My curiosity in organisational culture was developed further at Henley Business School during my MBA and I ultimately selected culture as the topic of research for my dissertation. It’s a word you hear often, culture, but how should you define it? There are a multitude of definitions, but my favourite for its simplicity is: ‘the way it is around here’. Look at your business. Ask yourself: how is it around here? What do you see? What do you hear? How do people behave and interact? How do they dress? What are the rituals around birthdays, weddings and other celebrations? What are the common understandings of what is expected, the jokes that are OK for people to tell, the stories that continue to define the place year after year? Getting a sense of all of that gives you an indication of an organisation’s culture but even then you’ve only just scratched the surface. Culture isn’t just about the staff, you need to talk to customers (as they were known in the Halifax) or clients (as they were known in the Bank of Scotland), suppliers and employees amongst others to truly build a clear picture.
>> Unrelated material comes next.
Crystal; Symmetry; System; Theory; Volume [Å³ per atom]; measured
rock-salt niobium monocarbide; Fm-3m; -; r2SCAN; 11.2; volume 11.16 Å³/atom (diffraction)
cubic nickel bismuth selenide NiBiSe; P213; -; PBEsol; 19.4; -
GaAlN2; R-3m; -; LDA; 8.7; -
tetragonal ordered Ga0.25Al0.75N; I-42m; -1.5% (100) biaxial strain; PBE; 10.8; -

If the culture’s not right, changing it culture is notoriously difficult and can take 3-5 years or longer depending on the size of the organisation and the urgency and motivation to change. For the past few years at Capital, we’ve been very focused on developing our culture of excellence. We’ve made it one of the six key objectives in our strategic plan and have invested a lot of time, money and energy into developing it. So does culture matter? 100%. I tell my teams that culture beats strategy every time. You can have the best plan in the world, the best products out of all your competitors, offices in every key jurisdiction but if your teams don’t answer a ringing phone on someone else’s desk because it’s not theirs – it all falls apart. If your organisation doesn’t stand for something and the work isn’t meaningful to your people, then you won’t hold onto them for very long, again to the detriment of your customers. So yes, culture matters – big time.
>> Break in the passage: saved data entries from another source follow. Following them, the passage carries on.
Within PET-OMat-S (machine-learned potential), a neutral Ni-on-Sc antisite in Sc2NiAl8 (P4/mmm) (44-atom cell, from the pure elements) is found to have a defect formation energy of 1.75 eV.
A neutral B interstitial in CaCu2Ge (P63/mmc) (32-atom cell, from the pure elements) was studied in DFT (PBEsol), where its defect formation energy equals 1.47 eV.
Within optB88-vdW, a neutral B interstitial in Pd5HgAs (P4/mmm, tetragonal) (28-atom supercell, referenced to the pure elements) (remark: doubtful: it includes the strain energy of another functional's geometry) is found to have a defect formation energy of 1.14 eV.
Neutral antisite Ga on the Al sublattice (4-fold site) in Sr2Au4GaAl3 (P-4m2, tetragonal) (30-atom supercell, referenced to the pure elements) was studied in DFT (r2SCAN), where its defect formation energy equals 0.08 eV.
Neutral antisite Se on the Te sublattice (site 3 of 4) in Ge7SSe2Te4 (Cm, monoclinic) (42-atom supercell, referenced to the pure elements) was studied in r2SCAN+SOC (remark: doubtful: it includes the strain energy of another functional's geometry), where its defect formation energy equals -0.27 eV.
Within hybrid DFT (HSE06), neutral antisite Fe on the Al sublattice (12-fold site) in ZrFe4Al8 (I4/mmm, tetragonal) (26-atom supercell, referenced to the pure elements) (remark: doubtful: it includes the strain energy of another functional's geometry) is found to have a defect formation energy of -0.12 eV.
Neutral antisite Sn on the Se sublattice (site 2 of 3) in TaSn4S7Se3 (P3m1, trigonal) (45-atom supercell, referenced to the pure elements) was studied in PET-OMAD-S (machine-learned potential) (remark: doubtful: it includes the strain energy of another functional's geometry), where its defect formation energy equals 0.71 eV.
Within DFT (r2SCAN), neutral antisite Fe on the Ca sublattice in double perovskite Ca2FeSbO6 (40-atom supercell, referenced to the pure elements) (remark: not the ground state) is found to have a defect formation energy of 5.11 eV.
Within r2SCAN+SOC, a neutral Ta monovacancy (15-fold site) in Ta4Ga2N (Pbam, orthorhombic) (28-atom supercell, referenced to the pure elements) (remark: doubtful: it includes the strain energy of another functional's geometry) is found to have a defect formation energy of 2.58 eV.
Within MACE-MPA-0 (machine-learned potential), a neutral Si monovacancy in plutonium disilicide (P6/mmm, hexagonal) (36-atom supercell, Pu-rich conditions) (remark: not the ground state) is found to have a defect formation energy of -0.20 eV.
Within DFT (PBEsol), a neutral Ti monovacancy in cadmium titanate (Pmc21, orthorhombic) (40-atom supercell, referenced to the pure elements) is found to have a defect formation energy of 15.17 eV.
Within hybrid DFT (HSE06), a neutral S monovacancy (4-fold site) in manganese thiochromite (P-1, triclinic) (28-atom supercell, referenced to the pure elements) (remark: doubtful: it includes the strain energy of another functional's geometry) is found to have a defect formation energy of 2.69 eV.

How would I describe the ‘way it is’ at Capital? The words I would use are dynamic, fast-paced, innovative, ambitious, caring and fun. As a family-owned business, there’s a real sense of care for our people and that’s seen not only in the many colleagues who’ve stayed with us for a decade or longer but also more recently in the few who have left to explore different careers and returned to us within a year or so.
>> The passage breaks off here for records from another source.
DFT results

[r2SCAN+rVV10] PNO₅ (space group P-1) (remark: the magnetic order is undecided): net magnetic moment = 0.1 μB per atom
[DFT-r2SCAN] RbOs(BO₃)₂ (space group R-3): net magnetic moment = 0.0 μB per atom
[r2SCAN+rVV10] ZnCr₂ZrSe₆ (space group Pmma) (remark: the magnetic order is undecided): net magnetic moment = 0.5 μB per atom
[DFT-r2SCAN] Be₇BP₃ (space group P222₁): net magnetic moment = 0.0 μB per atom
[r2SCAN+rVV10] Mn₂Au₃Sb₃ (space group P6₃cm) (remark: the magnetic order is undecided): net magnetic moment = 1.1 μB per atom
[r2SCAN+rVV10] BiAuSc₂O₆ (space group Imm2): net magnetic moment = 0.0 μB per atom
[DFT-HSE06] CaCuO₂ (space group C2/m): net magnetic moment = 0.0 μB per atom
[DFT-r2SCAN] Mn₄Rh₄C (space group I4/mmm): net magnetic moment = 0.1 μB per atom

We focus on high levels of communication through monthly staff updates from the executive to the troops so that everyone knows where we’re going, how we’re getting on and the role that our colleagues play in getting us there. At times we challenge the teams to push the bar even higher or make sense of where things didn’t quite go to plan. I emphasise to my senior team to always ‘deal in truth’ in order to get to the real detail of any issues and make sure we’re dealing with the core of a problem and not the noise that surrounds it.
We invest heavily in video-conferencing facilities so that it’s easy for our colleagues to communicate ‘face to face’ with each other in the Douglas, Castletown, Cape Town or Johannesburg offices. More and more of our meetings with clients are now taking place on Skype or FaceTime or through Microsoft Teams, thereby saving time, money and the environment by avoiding unnecessary flights.
We engage regularly with our customers and the people that introduce business to us to learn what’s going well and what we can do to improve things. We take intelligent risks, once we’ve weighed up the opportunity, considered the challenges and our ability to deliver. We push our people to develop, to improve, to have more impact, rewarding them well and socialising with them as often as we can. On the whole, it’s working. We’ve made great strides in the past few years and we’ve got some truly ground-breaking initiatives in the pipeline in the next few months. We’ve attracted great talent to our business, brought in new ideas but never lost sight of who we are, where we’re going or our enduring values of innovation, integrity and excellence.
When times are tough, investment in people and developing culture are often the first things to go. But in a service business, fostering and instilling a strong and positive culture is essential if you want to do anything with your strategy.